Metrics¶
Metrics are the core data units in the Guance system used for continuously tracking the state of a system. They consist of three parts: a numerical value, a timestamp, and dimensional labels. They record quantifiable system characteristics in time series form (such as resource utilization, business throughput), and enable multi-dimensional analysis through labels (such as HOSTs, services, regions), providing precise data support for real-time monitoring, performance optimization, and trend prediction.
Data Architecture¶
The metrics data processing in Guance is divided into three layers:
-
Collection Layer: Completed by DataKit, responsible for grabbing raw metrics from sources like HOSTs, applications, MIDDLEWAREs, etc.
-
Transmission Layer: DataKit encrypts the data and sends it via HTTP/HTTPS to Guance's data center.
-
Storage and Analysis Layer: Guance cleans, stores the data, and provides visualization analysis capabilities.
Key Roles¶
DataKit is a lightweight agent deployed in the user's environment (analogous to Prometheus's Exporters).
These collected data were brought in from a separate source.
O 5.984 9.93 21.435
Hf 4.642 5.703 21.618
O 0.141 7.022 21.74
Hf 7.519 3.565 21.784
Hf 0.382 2.272 21.913
O 7.961 7.808 21.882
O 2.509 5.891 21.975
Hf 4.119 2.328 22.34
O 6.489 5.214 22.311
Hf 4.183 9.213 22.291
Hf 7.904 9.767 22.349
O 10.09 9.576 22.533
O 2.086 8.656 22.614
O 4.011 0.221 22.846
O 8.926 5.552 22.817
O 6.151 2.424 22.882
O 5.089 7.389 23.116
O 4.14 4.287 23.219
O 8.704 2.892 23.283
O 0.602 0.837 23.462
O 0.408 3.431 23.537
Hf 1.529 6.929 23.456
Hf 7.231 6.732 23.575
O 8.5 0.126 23.951
O 7.247 8.785 24.08
O 3.254 2.125 24.305
Hf 9.673 4.426 24.381
Hf 10.377 10.434 24.367
O 3.953 9.269 24.519
O 6.104 0.315 24.576
Hf 7.299 1.992 24.595
O 0.075 6.03 24.591
O 2.949 6.329 24.701
Hf 4.11 0.246 24.883
O 5.888 5.843 24.907
O 0.596 8.642 24.884
Hf 1.192 2.064 25.026
Hf 3.987 4.349 25.189
O 8.498 6.353 25.217
Hf 4.571 7.42 25.336
O 8.224 3.607 25.643
O 5.56 3.072 25.737
Hf 7.255 10.025 25.783
O 10.773 0.802 25.918
O 10.734 3.342 25.934
Hf 10.15 7.298 25.863
O 9.278 9.264 25.89
O 2.247 3.701 26.019
O 2.368 0.408 26.126
Zn 6.818 4.812 26.27

A periodic cell (Ga20HHf40In20O159Zn20, charge +2, net moment 1 μB), relaxed in r2SCAN:
260
Lattice="11 0 0 0 11 0 0 0 26.3517" pbc="T T T"
O 7.89 1.059 0.049
O 6.069 8.419 0.072
In 1.727 9.354 0.224
O 4.37 5.736 0.444
O 5.197 0.106 0.469
Ga 0.863 4.372 0.718
O 3.443 8.307 0.678
In 9.542 2.174 0.907
O 10.369 5.62 0.862
Zn 5.252 2.039 1
O 0.223 7.993 1.117
O 7.633 9.791 1.525
Zn 7.009 7.547 1.566
O 7.2 5.467 1.665
In 4.856 9.6 1.832
In 1.904 1.075 1.925
In 9.711 9.604 1.859
O 0.767 10.324 1.854
O 0.769 2.874 1.985
O 1.846 5.407 1.979
Zn 7.283 0.608 2.077
O 3.683 2.187 2.201
Ga 9.007 5.534 2.233
In 3.64 6.646 2.205
O 8.808 7.486 2.296
O 6.64 2.438 2.373
Ga 0.667 6.814 2.479
O 9.276 0.857 2.634
O 9.233 3.682 2.642
Zn 6.195 4.239 2.818
O 5.385 7.771 2.753
O 3.227 10.484 2.843
Zn 2.958 3.819 2.853
O 2.002 7.857 3.156
O 4.542 4.918 3.443
O 5.869 10.878 3.415
O 10.477 5.957 3.632
Ga 1.643 9.653 3.58
Zn 4.266 0.981 3.719
In 0.122 3.876 3.788
Zn 8.152 2.481 3.86
O 10.364 9.317 3.93
O 1.25 0.651 4.098
O 7.716 5.973 4.502
In 9.148 7.629 4.499
In 10.216 0.404 4.586
O 2.024 4.025 4.557
In 5.843 7.16 4.691
Ga 6.852 10.381 4.857
O 3.733 6.863 4.954
O 7.307 8.649 4.999
O 6.816 3.239 5.11
O 8.194 0.676 5.221
O 10.198 2.645 5.167
O 3.776 1.76 5.408
In 3.697 4.824 5.494
O 2.117 9.483 5.452
Ga 7.312 4.815 5.882
In 2.064 0.657 6.087
Zn 5.454 2.171 6.116
Ga 3.059 8.055 6.129
O 5.693 5.626 6.298
O 6.024 0.098 6.367
O 9.949 7.558 6.455
O 0.002 10.783 6.492
Zn 0.43 8.843 6.694
O 4.778 8.535 6.765
Ga 10.636 3.064 6.905
Ga 7.769 0.993 7.068
O 0.138 4.779 7.287
O 8.388 4.902 7.386
O 1.853 7.476 7.383
O 3.318 4.489 7.505
Ga 9.825 6.089 7.497
Ga 4.936 10.184 7.543
O 1.002 1.95 7.608
Zn 5.653 7.022 7.657
O 6.477 2.213 7.783
O 9.21 2.18 7.755
O 3.222 10.849 7.771
Zn 1.784 5.633 7.963
O 8.524 10.619 8.045
In 10.445 0.432 8.442
O 7.263 7.285 8.694
O 0.677 9.579 8.806
In 7.839 3.462 8.943
Zn 2.023 2.365 9.127
Ga 4.268 4.562 9.132
O 5.832 10.4 9.132
O 4.58 6.506 9.168
O 10.418 6.605 9.236
In 7.656 9.201 9.201
Ga 2.418 10.1 9.264
Zn 5.518 1.463 9.468
O 3.886 2.737 9.574
O 6.105 4.461 9.834
Ga 0.047 8.251 9.912
O 2.482 5.481 9.969
O 3.656 9.003 10.074
O 2.033 0.506 10.352
O 10.105 0.933 10.445
O 7.228 2.012 10.389
O 9.276 3.922 10.423
In 6.393 6.464 10.469
Ga 3.278 7.18 10.451
O 9.386 8.89 10.459
Ga 9.763 5.65 10.684
O 1.275 2.923 10.898
O 1.466 7.914 11.072
O 6.457 8.769 11.078
Ga 4.901 9.931 11.158
O 4.931 0.761 11.259
In 8.3 0.522 11.383
Ga 1.851 4.585 11.474
O 8.297 6.371 11.536
Zn 0.561 0.305 11.614
In 3.241 1.886 11.596
O 0.166 5.288 11.845
O 4.628 6.716 11.779
Zn 6.607 3.022 11.885
H 6.725 8.472 11.99
In 10.363 3.161 12.099
O 3.472 3.955 12.163
In 9.061 8.332 12.454
O 10.979 9.69 12.61
Ga 4.497 5.261 12.862
O 4.496 9.531 12.931
O 7.359 1.501 13.007
Ga 1.134 8.161 12.958
O 10.65 1.399 13.125
O 6.194 4.44 13.061
O 2.468 0.911 13.282
O 2.13 6.533 13.415
O 10.527 7.289 13.444
Zn 7.874 5.695 13.494
O 7.346 7.805 13.453
O 1.129 3.692 13.581
O 9.483 4.435 13.798
Zn 5.688 8.469 13.944
Zn 10.163 10.667 14.021
Hf 0.326 5.522 14.121
Zn 3.273 10.311 14.166
Hf 1.292 1.958 14.543
O 1.912 8.787 14.613
O 4.349 5.55 14.698
Hf 7.034 1.078 14.887
O 8.663 10.884 15.206
O 5.348 2.297 15.25
Hf 3.025 7.114 15.285
O 7.415 5.182 15.4
O 0.412 0.195 15.501
Hf 5.692 4.276 15.45
O 4.754 8.174 15.545
O 8.148 2.4 15.844
O 1.701 5.608 15.833
O 10.239 5.928 15.833
O 5.779 10.77 15.792
O 2.654 2.495 15.948
O 10.825 2.694 15.875
Hf 9.157 4.256 16.107
O 3.044 10.738 16.053
Hf 9.727 1.112 16.527
Hf 4.304 1.172 16.696
Hf 1.245 9.701 16.73
O 7.49 7.812 16.938
O 2.343 7.86 17.12
O 10.726 8.215 17.1
Hf 5.934 9.101 17.08
O 5.452 4.457 17.37
Hf 0.558 6.379 17.415
Hf 1.692 3.321 17.579
O 10.853 4.301 17.631
O 10.193 10.573 17.761
O 8.284 4.677 17.869
O 5.821 1.563 18.031
O 5.116 7.558 18.144
Hf 8.972 8.698 18.143
Hf 6.753 6.145 18.236
O 9.237 1.942 18.301
O 3.412 2.303 18.341
O 7.439 10.084 18.286
O 1.998 10.289 18.414
O 4.76 10.171 18.468
O 2.078 5.139 18.565
O 0.92 1.954 18.747
Hf 3.458 8.55 19.081
Hf 5.207 3.286 19.195
Hf 9.766 3.745 19.275
O 10.556 6.166 19.287
O 8.114 7.211 19.302
Hf 6.258 0.321 19.722
Hf 9.83 0.427 19.665
O 1.625 7.788 19.712
Hf 2.531 0.839 19.78
O 5.795 5.334 19.77
O 9.979 9.134 19.903
O 6.807 2.544 20.201
O 4.539 1.308 20.41
Hf 1.349 5.789 20.375
O 8.557 4.759 20.464
O 2.963 9.956 20.64
O 8.126 0.085 20.681
O 0.564 0.213 20.713
O 0.336 4.085 20.713
O 4.207 7.652 20.721
O 9.69 2.199 20.767
O 4.129 3.859 20.808
Hf 9.243 6.61 20.957
Hf 0.754 9.136 21.086
O 2.251 2.067 21.407
O 5.981 9.973 21.427
Hf 4.639 5.753 21.622
O 0.123 7.057 21.748
Hf 7.522 3.597 21.793
Hf 0.359 2.304 21.912
O 7.955 7.836 21.875
O 2.506 5.936 21.989
Hf 4.117 2.371 22.349
O 6.486 5.248 22.306
Hf 4.175 9.248 22.293
Hf 7.903 9.799 22.334
O 10.09 9.593 22.532
O 2.075 8.697 22.613
O 4.011 0.254 22.85
O 8.916 5.571 22.825
O 6.155 2.459 22.893
O 5.09 7.423 23.114
O 4.14 4.324 23.226
O 8.724 2.902 23.27
O 0.596 0.861 23.463
O 0.414 3.453 23.544
Hf 1.521 6.973 23.47
Hf 7.229 6.762 23.575
O 8.509 0.151 23.946
O 7.258 8.816 24.067
O 3.264 2.153 24.313
Hf 9.684 4.437 24.378
Hf 10.38 10.452 24.367
O 3.947 9.294 24.521
O 6.114 0.335 24.566
Hf 7.316 2.006 24.588
O 0.068 6.05 24.589
O 2.938 6.36 24.709
Hf 4.121 0.271 24.881
O 5.881 5.865 24.894
O 0.599 8.654 24.88
Hf 1.201 2.077 25.025
Hf 3.994 4.366 25.196
O 8.488 6.38 25.226
Hf 4.566 7.439 25.336
O 8.23 3.623 25.624
O 5.567 3.09 25.743
Hf 7.26 10.042 25.775
O 10.788 0.806 25.922
O 10.736 3.345 25.934
Hf 10.148 7.309 25.87
O 9.287 9.279 25.884
O 2.25 3.717 26.018
O 2.381 0.424 26.121
Zn 6.843 4.845 26.233

A periodic cell (Ga20HHf40In20O159Zn20, charge +3), relaxed in r2SCAN:
260
Lattice="11 0 0 0 11 0 0 0 26.3517" pbc="T T T"
O 7.927 1.01 0.066
O 6.096 8.392 0.064
In 1.739 9.32 0.228
O 4.405 5.699 0.439
O 5.186 0.11 0.502
Ga 0.911 4.342 0.711
O 3.468 8.283 0.665
O 10.403 5.59 0.847
In 9.577 2.159 0.894
Zn 5.242 2.037 1.009
O 0.24 7.962 1.115
O 7.65 9.769 1.528
O 7.223 5.468 1.636
Zn 7.019 7.54 1.575
In 4.856 9.596 1.846
In 1.919 1.067 1.913
In 9.727 9.575 1.855
O 0.779 10.307 1.858
O 0.764 2.854 1.977
O 1.862 5.377 2.002
Zn 7.283 0.604 2.067
O 3.679 2.207 2.221
Ga 9.032 5.532 2.21
In 3.644 6.635 2.164
O 8.819 7.475 2.308
O 6.605 2.453 2.413
Ga 0.687 6.801 2.492
O 9.259 0.88 2.642
O 9.239 3.686 2.626
O 5.378 7.764 2.747
Zn 6.155 4.282 2.755
Zn 2.994 3.823 2.943
O 3.231 10.492 2.862
O 2.024 7.852 3.154
O 5.885 10.883 3.434
O 4.551 4.979 3.503
O 10.481 5.956 3.635
Ga 1.644 9.65 3.578
Zn 4.288 0.994 3.72
Zn 8.124 2.529 3.833
In 0.133 3.879 3.762
O 10.35 9.335 3.938
O 1.23 0.7 4.076
O 7.673 6.003 4.505
In 9.122 7.645 4.5
In 10.199 0.439 4.566
O 2.017 4.054 4.621
In 5.806 7.166 4.688
Ga 6.843 10.401 4.902
O 7.267 8.659 5.026
O 3.714 6.926 5.062
O 10.213 2.727 5.197
O 6.881 3.235 5.196
O 8.196 0.688 5.254
O 3.781 1.802 5.401
O 2.071 9.534 5.451
In 3.646 4.898 5.589
Ga 7.287 4.865 5.892
In 2.024 0.751 6.049
Zn 5.449 2.232 6.109
Ga 3.031 8.152 6.195
O 6.024 0.166 6.413
O 5.655 5.641 6.355
O 9.928 7.634 6.455
O 10.979 10.865 6.494
Zn 0.387 8.924 6.7
O 4.73 8.651 6.848
Ga 10.645 3.22 6.91
Ga 7.755 1.098 7.065
O 8.332 5.049 7.412
O 0.059 4.913 7.503
O 1.809 7.614 7.457
O 1.005 2.084 7.591
O 3.235 4.59 7.63
Ga 9.746 6.255 7.597
Ga 4.857 10.323 7.566
O 9.194 2.319 7.74
Zn 5.624 7.106 7.653
O 3.129 10.944 7.735
O 6.452 2.307 7.819
Zn 1.731 5.79 8.079
O 8.465 10.805 8.181
In 10.44 0.582 8.401
O 7.219 7.482 8.662
In 7.809 3.569 8.871
O 0.554 9.73 8.891
Zn 2.088 2.577 9.053
Ga 4.226 4.717 9.246
O 4.558 6.63 9.232
Ga 2.33 10.213 9.24
O 5.671 10.643 9.207
In 7.531 9.387 9.28
O 10.184 6.88 9.356
Zn 5.533 1.665 9.543
O 3.937 2.871 9.653
O 6.132 4.643 9.926
O 3.589 9.088 9.977
O 2.461 5.65 10.09
Ga 10.853 8.513 10.079
O 2.095 0.672 10.309
O 10.239 1.165 10.393
O 7.227 2.157 10.521
O 8.996 4.077 10.544
In 6.318 6.762 10.486
Ga 3.205 7.333 10.508
O 9.209 9.283 10.68
O 1.367 3.229 10.829
Ga 9.588 5.806 10.755
Ga 4.915 9.982 11.012
O 1.362 8.045 11.069
O 6.477 8.913 11.121
O 4.859 0.899 11.421
In 8.504 0.811 11.489
Zn 0.657 0.347 11.627
In 3.107 2.103 11.637
Zn 6.958 3.76 11.598
O 8.115 6.512 11.55
Ga 1.826 4.942 11.72
In 10.498 3.136 11.782
O 10.958 5.32 11.846
O 4.602 6.817 11.935
H 5.643 0.923 12.06
O 3.419 4.065 12.264
In 8.623 8.339 12.491
O 10.994 9.797 12.56
O 4.239 9.6 12.697
O 6.96 0.55 12.842
O 9.995 1.448 12.944
Ga 0.972 8.178 12.925
Ga 4.568 5.256 12.966
O 2.007 1.04 13.12
O 6.256 4.491 13.185
O 1.958 6.385 13.183
O 10.321 7.405 13.409
Zn 5.447 8.32 13.384
O 0.714 3.678 13.583
O 7.227 7.819 13.865
Zn 3.015 10.422 13.855
Zn 10.01 10.634 13.925
O 9.148 4.659 13.951
Zn 7.629 5.919 14.039
Hf 10.984 5.582 14.12
O 1.904 8.67 14.487
Hf 0.893 1.99 14.646
Hf 6.805 0.903 14.779
O 4.26 5.311 14.786
Hf 2.984 6.996 15.143
O 8.534 10.886 15.128
O 4.761 7.987 15.211
O 0.311 0.017 15.344
O 5.004 1.91 15.392
O 7.441 2.715 15.36
Hf 5.64 3.887 15.516
O 1.526 5.681 15.64
O 10.148 2.343 15.704
O 3.006 10.785 15.704
O 7.124 5.266 15.87
O 5.856 10.516 15.868
O 2.087 2.627 15.99
Hf 8.973 4.037 16.038
O 10.061 5.805 15.98
Hf 1.482 9.717 16.643
Hf 9.705 0.551 16.678
Hf 5.968 8.637 16.692
O 7.649 7.709 16.932
Hf 4.401 0.576 16.991
O 2.498 7.847 17.007
O 10.867 8.174 17.011
Hf 0.573 6.266 17.331
O 5.342 4.144 17.412
O 10.991 4.077 17.568
Hf 1.888 3.302 17.818
O 0.115 10.706 17.844
O 8.328 4.322 17.932
O 5.148 7.247 17.907
O 8.583 10.223 17.976
O 5.988 1.337 18.109
Hf 6.82 5.851 18.068
O 2.77 10.411 18.132
Hf 9.207 8.335 18.169
O 9.324 1.709 18.271
O 3.534 2.087 18.298
O 5.268 9.837 18.368
O 2.144 5.232 18.512
O 1.05 2.03 19.044
Hf 3.653 8.4 19.005
Hf 5.311 3.098 19.207
Hf 9.878 3.472 19.193
O 10.577 6.234 19.173
O 8.091 6.97 19.271
Hf 9.914 0.189 19.625
O 1.752 7.795 19.648
O 5.92 5.1 19.701
Hf 6.319 0.228 19.829
Hf 2.597 0.744 19.829
O 10.105 8.997 19.882
O 6.902 2.359 20.273
Hf 1.37 5.8 20.335
O 4.619 1.182 20.437
O 8.733 4.54 20.453
O 0.724 0.017 20.647
O 4.359 7.496 20.622
O 3.126 9.831 20.567
O 8.175 10.86 20.628
O 9.807 1.971 20.745
O 0.396 4.072 20.669
O 4.178 3.733 20.778
Hf 9.259 6.436 20.914
Hf 0.85 9.019 21.084
O 2.348 1.961 21.482
Hf 4.703 5.624 21.547
O 6.04 9.872 21.485
O 0.164 6.967 21.693
Hf 7.596 3.522 21.791
Hf 0.449 2.274 21.866
O 2.563 5.868 21.926
O 8.042 7.731 21.856
O 6.539 5.179 22.259
Hf 4.244 9.17 22.294
Hf 4.185 2.3 22.385
Hf 7.991 9.681 22.35
O 10.148 9.53 22.521
O 2.158 8.592 22.598
O 8.94 5.459 22.801
O 4.063 0.173 22.863
O 6.215 2.395 22.92
O 5.134 7.355 23.092
O 4.191 4.261 23.205
O 8.783 2.821 23.273
O 0.632 0.824 23.433
Hf 1.589 6.868 23.446
O 0.468 3.415 23.509
Hf 7.267 6.685 23.552
O 8.548 0.068 23.955
O 7.317 8.721 24.07
O 3.332 2.098 24.334
Hf 9.736 4.374 24.365
Hf 10.441 10.41 24.351
O 3.994 9.227 24.514
O 6.155 0.269 24.599
Hf 7.368 1.939 24.594
O 0.115 5.998 24.563
O 2.995 6.289 24.69
Hf 4.16 0.201 24.898
O 5.923 5.804 24.881
O 0.646 8.607 24.864
Hf 1.244 2.039 25
Hf 4.045 4.318 25.184
O 8.544 6.313 25.193
Hf 4.618 7.391 25.324
O 8.291 3.557 25.63
O 5.62 3.063 25.755
Hf 10.195 7.263 25.844
Hf 7.323 9.981 25.771
O 10.825 0.776 25.899
O 10.796 3.31 25.915
O 9.337 9.232 25.888
O 2.296 3.679 26.012
O 2.404 0.378 26.116
Zn 6.907 4.793 26.213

It directly interfaces with data sources and handles the core responsibilities of collection, pre-processing, and secure transmission.
Data Composition¶
A complete metrics data unit contains three core elements:
-
Measurement: The classification identifier for the data (e.g.,
cpu
represents CPU metrics). -
Tags: Dimensions used for filtering and grouping data (e.g.,
host=server01
,region=cn
). -
Fields: Specific numerical metrics (e.g.,
usage=58.3
).
For example:
-
Measurement:
cpu
-
Tags:
host=server01
,core=0
(marking the source server and CPU core) -
Fields:
usage_user=12.3
(user space CPU usage),usage_system=5.7
(system space usage) -
Timestamp:
1690524000000000000 (2023-07-28 12:00:00 UTC)
Use Cases¶
Metrics data collected via DataKit can serve various critical business scenarios, helping achieve full-chain insights from technical operations to business decision-making. For example:
- Business Operations Analysis: Quantify key business metrics (such as user activity, transaction success rate, feature usage rate) and correlate technical data with business outcomes;
- Application Performance Optimization: Track service interface response time, error rates, throughput, and other performance metrics to identify performance bottlenecks in code logic or dependent services;
- Resource Cost Control: Monitor cloud resource utilization and cost distribution to locate idle or inefficient instances;
- Security and Compliance Management: Monitor abnormal login behavior, frequency of sensitive operations, and other security metrics to identify potential risks and trigger automated responses, meeting audit and compliance requirements.